The XML interface is a fast and direct approach to searchbox integration into proprietary applications. It consists in an HTTP GET request that outputs the query results as an XML file and lets you get the documents stored by searchbox.

The URL on which you will operate can be one of these:

The HTTP request must be made using HTTP authentication, so with some HTTP clients the ENDPOINT will be something like admin:password@localhost:2200.

The parameters that follows the ? follows the HTTP GET parameter encoding rules and can be one or more of the following:

alg=X

X is the query string. This parameter is required and the query string can be empty.

mintime=X

X is the oldest timestamp (expressed as number of seconds passed since 01/01/1970 00:00:00 GMT) allowed for query results, that is only documents newer than X will be returned.

maxtime=X

X is the newest timestamp (expressed as number of seconds passed since 01/01/1970 00:00:00 GMT) allowed for query results, that is only documents older than X will be returned.

minscore=X

X is the minimum score that a document must have to be returned by the query.

start=X

X is the position of the first document to be returned, useful for paginating the results.

num=X

X is the number of documents to be returned (default is 10), useful for paginating the results.

info=X

X can be one of the following:

none

means that only document ID is returned for each query result.

url

means that also the document URL is returned for each query result.

title

means that also the document title is returned for each query result.

context

means that also the query context is returned for each query result.

templatemeta

means that also the template medatata is returned for each query result.

allmeta

means that also all metadata is returned for each query result.

view=X

X can be one of the following:

published

means that all the documents are eligible for searching.

corechanged

means that only the documents that changed in the core text are eligible for searching.

sort=X

X can be one of the following:

standard

means that standard sorting will be used.

relevance

means that relevance sorting will be used.

docscore

means that document score sorting will be used.

newer

means that time sorting will be used (newer document first).

older

means that time sorting will be used (older document first).

wS=X

S is a slice id (see slice and dictionary ids for possible values), X is the integer weight to use for the slice during this query.
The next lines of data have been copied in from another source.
Simulation summary

formula, symmetry, system, functional, strain energy Es [meV per atom], mean in-plane stress (negative in compression) [GPa]
Zr₃Ti₆CN₂, C2/m, "+2.4% biaxial strain in the (001) plane, other dimensions held", PET-MAD-S 1.6 (machine-learned potential), 16.60, 6.974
{"formula": "AlIn", "sg": "P4/mmm", "case": "+3% uniaxial strain along [001]", "xc": "PET-OMat-S (machine-learned potential)", "remark": "doubtful: it relaxed to a cell whose proportions differ from the given one's by over 8%", "average volume per atom [Å^3/atom]": 22}
{"formula": "V2W3", "sg": "C2/m", "case": "+1.2% [001] uniaxial strain", "xc": "PET-MAD-S 1.6 (machine-learned potential)", "average volume per atom [Å^3/atom]": 15}
{"formula": "SrAl4", "sg": "I4/mmm", "case": "+1.6% biaxial strain parallel to (100)", "xc": "r²SCAN", "average volume per atom [Å^3/atom]": 23}
{"formula": "VNbCN", "sg": "P4/mmm", "case": "-2.4% biaxial strain parallel to (001)", "xc": "GGA-PBEsol", "average volume per atom [Å^3/atom]": 9}
{"formula": "Mg3Se2S", "sg": "Cmc21", "xc": "GGA-PBEsol", "average volume per atom [Å^3/atom]": 25}
{"formula": "Ag2CuSn", "sg": "P3m1", "xc": "PET-MAD-S 1.6 (machine-learned potential)", "average volume per atom [Å^3/atom]": 18}
{"formula": "Ti2CSi", "sg": "R-3m", "xc": "RPBE", "average volume per atom [Å^3/atom]": 13}
{"formula": "Mn3C", "sg": "Pnma", "xc": "MACE-MPA-0 (machine-learned potential)", "average volume per atom [Å^3/atom]": 9}
{"formula": "Sr2AlSbO6", "sg": "Fm-3m", "case": "at 5 GPa", "xc": "GGA-PBE", "average volume per atom [Å^3/atom]": 12}
{"formula": "EuPd2Ge2", "sg": "P4/nmm", "case": "at 8 GPa", "xc": "CHGNet 0.3.0 (machine-learned potential)", "average volume per atom [Å^3/atom]": 18}
{"formula": "Pb4Se3Te", "sg": "C2/m", "xc": "GGA-PBEsol", "average volume per atom [Å^3/atom]": 30}
{"formula": "Nb3Mo3C4", "sg": "P4mm", "xc": "MACE-MPA-0 (machine-learned potential)", "average volume per atom [Å^3/atom]": 12}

Calculated properties

amorphous InGaZnO4 with a low mass density of 5.53 g cm⁻³, metal with a share of the trapped electrons at interstitial H (charge -1; with two electrons trapped on metals); r²SCAN (remark: such values missed their lab check, which had only other elements; a learned potential made the glass; some sites may ionize in a larger cell; some sites aren't minima in HSE06; most sites include a lasting rearrangement of the glass; most sites are probably less stable than at charge +1); size of the quadrupole coupling C_Q of ¹¹⁵In (mean over 38 sites where that is In) 267 MHz; size of the quadrupole coupling C_Q of ¹¹⁵In (lowest of 38 sites where that is In) 110 MHz; size of the quadrupole coupling C_Q of ¹¹⁵In (highest of 38 sites where that is In) 572 MHz; scatter (1σ) of the size of the quadrupole coupling C_Q of ¹¹⁵In (over 38 sites where that is In) 99 MHz; size of the quadrupole coupling C_Q of ¹¹⁵In (mean over the 10 sites where it's bonded to 3 O) 307 MHz; size of the quadrupole coupling C_Q of ¹¹⁵In (mean over the 22 sites where it's bonded to 4 O) 250 MHz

rVV10 predicts that a sheet of Co2NiTe6 in P-31m (1 layer) has a vacuum work function of 5.0 eV.
r²SCAN gives In6TeO12 in R-3 a threshold energy for strong absorption (10 per micrometer) of 3.680 eV, a R at 589 nm of 13.18 %, a real refractive index (589 nm) of 2.140, an extinction coefficient k at 589 nm of 0.012, a real refractive index (193 nm) of 2.147 and an extinction coefficient k at 193 nm of 0.569.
Simulation summary

rev-vdW-DF2 gives an ordered monolayer of the amine C18H39N (R-NH2 → RNH2*, R = octadecyl) on bare Cu(111) substrate (coverage 4.55 molecules nm⁻², 1 per surface cell) (remark: not checked against measurements) a reaction energy per molecule (from the uncoated surface and the gas, negative if favourable) of -2.02 eV, a reaction energy per area (from the uncoated surface and the gas, negative if favourable) of -9.2 eV/nm² and a work function of the uncoated surface of 5.09 eV.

Calculated properties

Compound; Space group; Case; Method; net magnetization [μ_B/atom]
Ge₂VSbTe₅; #156; (0001)-plane biaxial strain: -1.5%; rev-vdW-DF2; 0.23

When accessing the http://ENDPOINT/doc/DOCID URL you can pass an HTTP Accept header in your GET request specifiying the type application/vnd.focuseek-fff to get the document translated into FFF form[6] or text/html to get an HTML approximation of the document. If the request contains no Accept header the document is returned in its original format. In any case searchbox sets the Content-Type header in the reply to the mimetype of the document it sends back.